The murky Duke lacrosse/rape allegations story (here is a summary of developments from the New York Times) has what it takes to become this summer’s scandal – class, race, and, needless to say, sex.

The feminism angle is also fascinating. Cathy Young writes about the rape as a weapon aspect of the story:  

Feminism has achieved real and important progress in the treatment of sexual assault victims. A couple of generations ago, a stripper at a party with athletes would have been viewed by many as fair game. That this is no longer the case surely makes us a more decent society.

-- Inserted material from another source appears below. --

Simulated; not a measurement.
{"formula": "Ca2Pt5Ag5", "space_group": "Pmmm", "property": "optical response and colour of a metal", "method": {"name": "r²SCAN", "program": "dft", "known_error": "In our tests on 21 metals, its reflectance near 633 nm missed the measured one by 4 percentage points in the median, but by 19 to 28 in copper, TiN and AuAl₂, and in an earlier test by 38 in VN."}, "notes": ["The spectrum is that of independent particles, without local fields or spin–orbit coupling. The free electrons' damping isn't calculated, but taken as 0.1 eV. The transitions between bands are smeared by 0.1 eV, and their lifetimes, which would smooth peaks and dips, are left out.", "A reflectance is a flat surface's at normal incidence, and the colour is that of its mirror reflection in daylight. They and ε are means over polarisations. The film is free-standing and has that mean ε, and the sunlight is AM1.5G. The sphere is far smaller than the wavelength, and a value for a range is a mean over photon energy.", "r²SCAN puts the filled d bands of Ag too high, so any transitions from them begin too low, in a true metal by some tenths of an eV.", "The lowest plasmon is taken as the first energy at which ε₁ rises through zero with an ε₂ under 2, or under 5 if that zero is sharp."], "structure": {"cell": {"a": 4.531, "b": 5.427, "c": 9.386}, "sites": [["Ca", "1a", 0, 0, 0], ["Ca", "1g", 0, 0.5, 0.5], ["Pt", "1d", 0.5, 0, 0.5], ["Pt", "4v", 0.5, 0.2529, 0.256], ["Ag", "1f", 0.5, 0.5, 0], ["Ag", "2q", 0, 0, 0.3319], ["Ag", "2r", 0, 0.5, 0.1707]], "relaxed_in": "r²SCAN", "starting_structure": "a guess, made by putting other elements into a known structure and scaling its cell"}, "values": {"unscreened_plasma_energy_of_free_electrons_eV": 4.53, "least_unscreened_plasma_energy_over_polarisations_eV": 4.12, "polarisation_of_plasmon_and_onset": "along b", "lowest_plasmon_eV": null, "interband_onset_eV": null, "reflectance_percent": {"450 nm": 56, "550 nm": 59, "633 nm": 61, "650 nm": 61}, "permittivity_at_633_nm": {"ε1": -5.7, "ε2": 21}, "interband_ε2": {"0.5 eV": 25, "0.75 eV": 19, "1 eV": 25, "1.25 eV": 29, "1.5 eV": 28, "2 eV": 20, "3 eV": 10, "5 eV": 4.6}, "plasmonic_quality_−ε1/ε2_at_633_nm": 0.27, "colour_CIELAB": {"L*": 81, "a*": 0, "b*": 3, "C*": 3}, "sunlight_absorbed_by_an_opaque_piece_percent": 40, "daylight_through_a_10_nm_film_percent": 24, "width_of_hyperbolic_range_eV": 0.0, "absorption_of_a_small_sphere_in_water_um2_per_um3": {"400 to 700 nm": 19, "700 to 1350 nm": 4.7}, "mean_interband_ε2_from_800_to_2500_nm": 25}, "ground_state": {"method": "r²SCAN", "program": "dft", "energy_above_hull_meV_per_atom": 161, "magnetic_order": "none"}, "notes_on_the_results": {"notes": ["The free electrons' plasma energy is 4.53 eV (4.7 along a, 4.8 along b and 4.1 along c). The plasmon is given for light polarised along b, where the crystal conducts best. That polarisation's ε₁ first rises through zero at 5.54 eV, but with an ε₂ of 3.6 that is too damped to count as a plasmon. With such a loss a zero counts only if its width is under a fifth of its energy, and this one's width is 3.67 eV. That polarisation has no plasmon up to 24 eV.", "Up to 8 eV, the mean ε₂ of the transitions between bands has a local peak of 29 at 1.3 eV. For light polarised along b, the ε₂ of the transitions between bands is already over 1 at 0.3 eV, the lowest energy that is looked at, so no onset is given.", "At 633 nm, by axis, ε is −6.3 + 30i along a, −10 + 15i along b and −0.46 + 19i along c. Depending on the polarisation, it reflects 64% along a, 66% along b and 54% along c, a contrast of 12 points.", "The absorption of a small sphere of it in water has no strong, clear peak between 0.5 and 5 eV, but rises to 86 μm² per μm³ by 5 eV. The sphere's plasmon needs ε₁ near −3.5 and a small ε₂.", "From 5.55 eV to 7.02 eV, ε₁ is negative for one polarisation and positive for another, and that is the widest of several such stretches. But to count as hyperbolic it has to be larger in size than ε₂ in both, and no such range is 0.05 eV wide. Within that stretch it comes nearest at 6.40 eV, where ε is −0.77 + 2.6i along a, 1.0 + 3.8i along b and 0.59 + 3.8i along c."]}, "run_times": {"this_property": ["r²SCAN single point with independent-particle optics (12 atoms, 252 k-points, 126-point k-mesh for the optics, 206 bands, k·p interpolation between the k-points): 4.3 min on 4 vCPUs (Intel Xeon)."]}}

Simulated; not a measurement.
{"formula": "KHgSb", "space_group": "P6_3/mmc", "property": "Seebeck coefficient against doping and temperature", "of": {"carriers": "electrons"}, "method": {"name": "Boltzmann equation at a constant relaxation time, on r²SCAN's bands with spin–orbit coupling and without rVV10", "program": "The DFT code and BoltzTraP2 26.3.1", "known_error": "In our tests on 18 doped crystals with gaps under 1 eV in r²SCAN, it missed 76 measured coefficients by 24 μV/K in the median, and nine in ten by under 100."}, "notes": ["BoltzTraP2 interpolated the bands from 116 k-points that symmetry leaves distinct, and misses further points near the edges by about 2 meV.", "The undoped values hang on the gap, and the coefficient above all on the assumption that electrons and holes have the same relaxation time.", "Each mass is that of one parabolic band with as many electrons and the same conductivity or Seebeck coefficient. Those are of the electrons alone, and count the undoped crystal's own among them.", "While one sign of carrier conducts, the coefficient depends on how the relaxation time changes with energy, and not on its length. The second set of values has scattering in proportion to the density of states, which in doped crystals missed measurements by more, nearly always falling short, and sometimes had the wrong sign.", "The highest power factor is sought among the dopings of 10¹⁷ to 10²¹ per cm³ that give the coefficient the carriers' own sign, and leave the Fermi level within 0.5 eV of the gap.", "Doping only moves the Fermi level in the static crystal's bands, which is crude at 10²¹ per cm³. Phonon drag and polarons are left out, and whether the crystal can be so doped or so heated isn't calculated.", "The remaining notes are on the crystal's structure and ground state.", "The ground state's two gaps alone don't show whether spin–orbit coupling has inverted the bands."], "caution": "Some of these results are doubtful; see the notes after them.", "values": {"net_doping_per_cm3": [1e+18, 1e+19, 1e+20, 1e+21], "seebeck_coefficient_microvolt_per_K": {"300 K": [-264, -155, -47, null], "600 K": [-126, -172, -87, null], "900 K": [-105, -128, -115, null]}, "seebeck_coefficient_with_scattering_by_density_of_states_microvolt_per_K": {"300 K": [-266, -115, -16, null], "600 K": [-190, -158, -46, null], "900 K": [-154, -146, -73, null]}, "seebeck_coefficient_by_axis_microvolt_per_K": {"a": {"300 K": [-266, -155, -47, null], "600 K": [-128, -174, -88, null], "900 K": [-107, -129, -116, null]}, "c": {"300 K": [-194, -146, -7, null], "600 K": [-18, -105, -26, null], "900 K": [33, -2, -36, null]}}, "conductivity_over_relaxation_time_1e18_per_ohm_m_s": {"300 K": [0.26, 2.0, 18, null], "600 K": [1.7, 2.6, 17, null], "900 K": [4.6, 5.2, 17, null]}, "conductivity_over_relaxation_time_by_axis_1e18_per_ohm_m_s": {"a": {"300 K": [0.38, 2.9, 26, null], "600 K": [2.5, 3.9, 25, null], "900 K": [6.9, 7.7, 25, null]}, "c": {"300 K": [0.015, 0.099, 0.56, null], "600 K": [0.097, 0.13, 0.48, null], "900 K": [0.22, 0.22, 0.42, null]}}, "undoped_seebeck_coefficient_microvolt_per_K": {"300 K": -160, "600 K": -116, "900 K": -102}, "undoped_seebeck_coefficient_with_scattering_by_density_of_states_microvolt_per_K": {"300 K": -312, "600 K": -193, "900 K": -155}, "undoped_seebeck_coefficient_by_axis_microvolt_per_K": {"a": {"300 K": -164, "600 K": -118, "900 K": -104}, "c": {"300 K": 13, "600 K": -4, "900 K": 37}}, "undoped_conductivity_over_relaxation_time_1e18_per_ohm_m_s": {"300 K": 0.14, "600 K": 1.7, "900 K": 4.6}, "undoped_conductivity_over_relaxation_time_by_axis_1e18_per_ohm_m_s": {"a": {"300 K": 0.21, "600 K": 2.4, "900 K": 6.8}, "c": {"300 K": 0.0099, "600 K": 0.095, "900 K": 0.21}}, "undoped_carriers_of_each_sign_per_cm3": {"300 K": 5.6e+17, "600 K": 6.8e+18, "900 K": 2e+19}, "fermi_level_above_the_conduction_band_bottom_eV": {"300 K": [-0.03, 0.05, 0.24, null], "600 K": [-0.01, 0.02, 0.23, null], "900 K": [0.02, 0.04, 0.21, null]}, "conductivity_mass_in_electron_masses": {"300 K": [0.14, 0.14, 0.16, null], "600 K": [0.15, 0.15, 0.17, null], "900 K": [0.16, 0.16, 0.17, null]}, "seebeck_mass_in_electron_masses": {"300 K": [0.3, 0.3, 0.34, null], "600 K": [0.31, 0.31, 0.33, null], "900 K": [0.32, 0.32, 0.32, null]}, "highest_power_factor_over_relaxation_time_1e10_W_per_m_K2_s": {"300 K": 4.8, "600 K": 14, "900 K": 22}, "doping_at_that_power_factor_per_cm3": {"300 K": 2e+19, "600 K": 6e+19, "900 K": 9e+19}, "seebeck_coefficient_at_that_power_factor_microvolt_per_K": {"300 K": -127, "600 K": -114, "900 K": -119}, "gap_of_these_bands_eV": 0.17}, "structure": {"cell": {"a": 4.823, "c": 9.941}, "sites": [["K", "2a", 0, 0, 0], ["Hg", "2c", "1/3", "2/3", 0.25], ["Sb", "2d", "1/3", "2/3", 0.75]], "relaxed_in": "r²SCAN+rVV10", "starting_structure": "a calculated one from the Materials Project"}, "ground_state": {"method": "r²SCAN+rVV10", "program": "dft", "energy_above_hull_meV_per_atom": 0, "magnetic_order": "none"}, "notes_on_the_results": {"notes": ["The undoped crystal's own electrons and holes change the coefficient by 10 μV/K or more up to 10¹⁸ per cm³ at 300 K, up to 10¹⁹ at 600 K and up to 10¹⁹ at 900 K, and the second set's often at heavier doping and lower temperature too. Those values hang on the gap, and on giving electrons and holes the same relaxation time. r²SCAN usually makes a gap too narrow. HSE06 gives these bands a gap of 0.29 eV.", "The bands have a gap of 0.17 eV, against an overlap of 0.09 eV without spin–orbit coupling.", "Within 0.3 eV of their bottom, the conduction bands have minima at Γ (one valley).", "If the real crystal has a gap, even HSE06 may leave it too narrow or closed, since the structure was relaxed without one, which can move the bonds that set it.", "A null Seebeck coefficient at one doping is where the Fermi level would lie over 0.5 eV beyond the gap, which wasn't calculated.", "The values without an axis are for grains of all orientations side by side. It can conduct under 5% as well along c as it does at best, so the coefficient there is of little use, and a few carriers of the other sign can set it.", "The remaining notes are on the crystal's structure and ground state.", "The ground state's bands, in r²SCAN+rVV10, touch or overlap only slightly, and that functional can close a real gap."]}, "run_times": {"this_property": ["r²SCAN single point, 3 runs (6 atoms): from 7 s (75 k-points) to 14 s (500 k-points) on 4 vCPUs (Intel Xeon), summing to 33 s.", "r²SCAN single point with band energies, 3 runs (6 atoms, 256 k-points): from 16 s (bands at 20 k-points) to 28 s (bands at 115 k-points) on 4 vCPUs (Intel Xeon), summing to 62 s.", "r²SCAN single point with band energies (6 atoms, 256 k-points, bands at 309 k-points): 20 s on 16 vCPUs (Intel Xeon).", "r²SCAN+SOC single point with band energies, 4 runs (6 atoms, 405 k-points): from 9 s to 31 s (both of those: bands at 44 k-points) on 16 vCPUs, summing to 68 s.", "BoltzTraP2, band interpolation and Boltzmann transport (6 atoms, 7 bands, 116 irreducible k-points): 9 s on 4 vCPUs (AMD EPYC).", "BoltzTraP2, band interpolation and search for valleys (6 atoms, 7 bands, 116 irreducible k-points): 7 s on 4 vCPUs (AMD EPYC).", "Together these used 31 vCPU-minutes."]}}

But even some people who applaud this change believe that in some cases, the pendulum has swung too far. Many feminists seem to think that in sexual assault cases the presumption of innocence should not apply. Appearing on the Fox News show ‘The O’Reilly Factor,’ Monika Johnson-Hostler of the North Carolina Coalition Against Sexual Assault declared that her role was ‘to support a woman or any victim that comes forward to say that they were sexually assaulted.’ To O’Reilly’s question, ‘Even if they weren’t?’ Johnson-Hostler replied, ‘I can’t say that I’ve come across one that wasn’t.’ Feminist pundits discussing this case, such as Wendy Murphy of the New England School of Law, exude an overwhelming presumption of guilt.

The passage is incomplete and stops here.